What you should do:
Check every line of the entries for the string "geometry" and return the ones that contain it.

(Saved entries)

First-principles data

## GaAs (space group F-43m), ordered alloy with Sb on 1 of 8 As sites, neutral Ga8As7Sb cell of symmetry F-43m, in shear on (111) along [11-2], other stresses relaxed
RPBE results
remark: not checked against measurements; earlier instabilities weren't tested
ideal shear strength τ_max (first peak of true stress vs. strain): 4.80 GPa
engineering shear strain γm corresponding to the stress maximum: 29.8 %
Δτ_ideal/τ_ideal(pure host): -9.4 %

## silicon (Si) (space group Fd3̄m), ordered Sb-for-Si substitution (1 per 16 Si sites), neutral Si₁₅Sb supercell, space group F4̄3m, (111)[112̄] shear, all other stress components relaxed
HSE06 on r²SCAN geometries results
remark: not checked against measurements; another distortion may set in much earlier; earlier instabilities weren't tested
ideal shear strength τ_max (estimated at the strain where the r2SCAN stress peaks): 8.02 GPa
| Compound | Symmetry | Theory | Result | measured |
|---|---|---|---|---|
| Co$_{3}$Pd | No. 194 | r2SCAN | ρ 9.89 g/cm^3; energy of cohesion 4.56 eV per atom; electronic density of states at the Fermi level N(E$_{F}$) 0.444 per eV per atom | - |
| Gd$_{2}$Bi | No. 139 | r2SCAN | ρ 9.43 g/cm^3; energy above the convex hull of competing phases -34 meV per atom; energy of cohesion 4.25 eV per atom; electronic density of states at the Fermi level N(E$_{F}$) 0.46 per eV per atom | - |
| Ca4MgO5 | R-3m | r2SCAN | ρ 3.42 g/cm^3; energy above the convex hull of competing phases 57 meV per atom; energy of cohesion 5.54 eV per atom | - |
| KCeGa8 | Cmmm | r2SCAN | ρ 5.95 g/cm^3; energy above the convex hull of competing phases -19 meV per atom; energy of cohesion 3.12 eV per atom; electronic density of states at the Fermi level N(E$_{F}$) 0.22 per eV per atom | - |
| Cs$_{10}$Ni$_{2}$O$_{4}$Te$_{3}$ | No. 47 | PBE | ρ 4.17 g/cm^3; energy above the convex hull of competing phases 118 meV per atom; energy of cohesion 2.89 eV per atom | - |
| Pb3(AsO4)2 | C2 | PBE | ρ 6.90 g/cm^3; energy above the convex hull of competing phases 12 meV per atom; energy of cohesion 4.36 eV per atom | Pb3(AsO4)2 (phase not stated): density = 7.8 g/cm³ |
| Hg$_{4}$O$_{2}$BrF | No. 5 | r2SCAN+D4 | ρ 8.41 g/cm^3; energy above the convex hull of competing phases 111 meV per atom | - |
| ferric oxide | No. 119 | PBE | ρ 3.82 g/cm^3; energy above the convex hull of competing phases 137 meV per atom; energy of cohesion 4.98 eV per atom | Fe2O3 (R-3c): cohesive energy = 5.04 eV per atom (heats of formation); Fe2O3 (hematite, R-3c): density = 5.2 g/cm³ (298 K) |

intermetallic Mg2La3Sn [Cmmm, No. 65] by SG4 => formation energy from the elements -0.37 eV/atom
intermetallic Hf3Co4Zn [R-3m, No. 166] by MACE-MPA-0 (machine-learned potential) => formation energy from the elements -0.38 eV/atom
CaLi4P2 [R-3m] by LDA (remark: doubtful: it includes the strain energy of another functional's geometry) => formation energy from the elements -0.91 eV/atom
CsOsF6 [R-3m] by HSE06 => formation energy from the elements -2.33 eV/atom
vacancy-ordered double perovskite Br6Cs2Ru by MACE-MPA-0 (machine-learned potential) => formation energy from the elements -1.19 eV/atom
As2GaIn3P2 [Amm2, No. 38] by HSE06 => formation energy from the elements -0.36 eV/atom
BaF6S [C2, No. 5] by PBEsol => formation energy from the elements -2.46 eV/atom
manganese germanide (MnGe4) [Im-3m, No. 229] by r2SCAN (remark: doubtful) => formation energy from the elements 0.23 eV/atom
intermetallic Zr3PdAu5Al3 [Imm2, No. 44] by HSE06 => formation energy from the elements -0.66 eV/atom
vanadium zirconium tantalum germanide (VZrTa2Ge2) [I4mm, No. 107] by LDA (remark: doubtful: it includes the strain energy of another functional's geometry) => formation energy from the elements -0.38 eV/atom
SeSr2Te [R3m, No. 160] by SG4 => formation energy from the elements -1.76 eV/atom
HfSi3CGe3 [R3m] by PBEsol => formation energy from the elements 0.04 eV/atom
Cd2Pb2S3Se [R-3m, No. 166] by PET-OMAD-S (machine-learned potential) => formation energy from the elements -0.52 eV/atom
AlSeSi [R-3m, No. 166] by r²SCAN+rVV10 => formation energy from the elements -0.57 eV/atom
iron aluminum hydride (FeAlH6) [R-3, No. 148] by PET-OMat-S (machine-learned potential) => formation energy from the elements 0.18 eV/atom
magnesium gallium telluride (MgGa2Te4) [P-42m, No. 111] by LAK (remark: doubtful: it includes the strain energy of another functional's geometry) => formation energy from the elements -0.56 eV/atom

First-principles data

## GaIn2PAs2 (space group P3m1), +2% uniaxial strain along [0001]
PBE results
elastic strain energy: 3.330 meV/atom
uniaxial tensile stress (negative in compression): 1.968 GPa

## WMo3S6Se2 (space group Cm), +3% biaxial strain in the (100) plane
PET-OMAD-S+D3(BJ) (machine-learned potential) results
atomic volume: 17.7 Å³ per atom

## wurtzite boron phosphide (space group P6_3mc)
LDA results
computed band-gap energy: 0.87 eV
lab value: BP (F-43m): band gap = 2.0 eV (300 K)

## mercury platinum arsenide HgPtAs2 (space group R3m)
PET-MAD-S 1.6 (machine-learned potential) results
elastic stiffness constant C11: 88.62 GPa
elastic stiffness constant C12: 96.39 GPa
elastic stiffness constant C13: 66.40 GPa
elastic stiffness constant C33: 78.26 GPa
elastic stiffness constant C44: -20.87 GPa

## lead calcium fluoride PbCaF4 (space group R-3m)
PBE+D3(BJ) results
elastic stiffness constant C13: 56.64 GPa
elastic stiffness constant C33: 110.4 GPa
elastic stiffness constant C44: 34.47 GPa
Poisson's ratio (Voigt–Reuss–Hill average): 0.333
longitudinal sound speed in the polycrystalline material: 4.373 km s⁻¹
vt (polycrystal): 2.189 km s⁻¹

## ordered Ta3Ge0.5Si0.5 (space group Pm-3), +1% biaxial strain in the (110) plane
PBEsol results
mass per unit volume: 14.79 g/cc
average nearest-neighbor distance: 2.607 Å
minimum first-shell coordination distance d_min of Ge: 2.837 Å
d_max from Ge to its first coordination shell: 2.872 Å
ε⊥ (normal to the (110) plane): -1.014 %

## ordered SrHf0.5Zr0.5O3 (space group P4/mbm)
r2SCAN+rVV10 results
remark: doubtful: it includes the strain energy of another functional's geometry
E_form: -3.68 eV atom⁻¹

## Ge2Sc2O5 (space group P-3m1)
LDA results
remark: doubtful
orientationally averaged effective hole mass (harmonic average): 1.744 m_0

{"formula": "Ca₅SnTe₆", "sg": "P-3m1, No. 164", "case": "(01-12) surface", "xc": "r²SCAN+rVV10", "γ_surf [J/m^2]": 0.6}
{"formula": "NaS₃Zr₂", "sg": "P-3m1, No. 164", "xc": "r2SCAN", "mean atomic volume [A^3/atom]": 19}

Result of this exercise:
CaLi4P2 [R-3m] by LDA (remark: doubtful: it includes the strain energy of another functional's geometry) => formation energy from the elements -0.91 eV/atom
vanadium zirconium tantalum germanide (VZrTa2Ge2) [I4mm, No. 107] by LDA (remark: doubtful: it includes the strain energy of another functional's geometry) => formation energy from the elements -0.38 eV/atom
magnesium gallium telluride (MgGa2Te4) [P-42m, No. 111] by LAK (remark: doubtful: it includes the strain energy of another functional's geometry) => formation energy from the elements -0.56 eV/atom
remark: doubtful: it includes the strain energy of another functional's geometry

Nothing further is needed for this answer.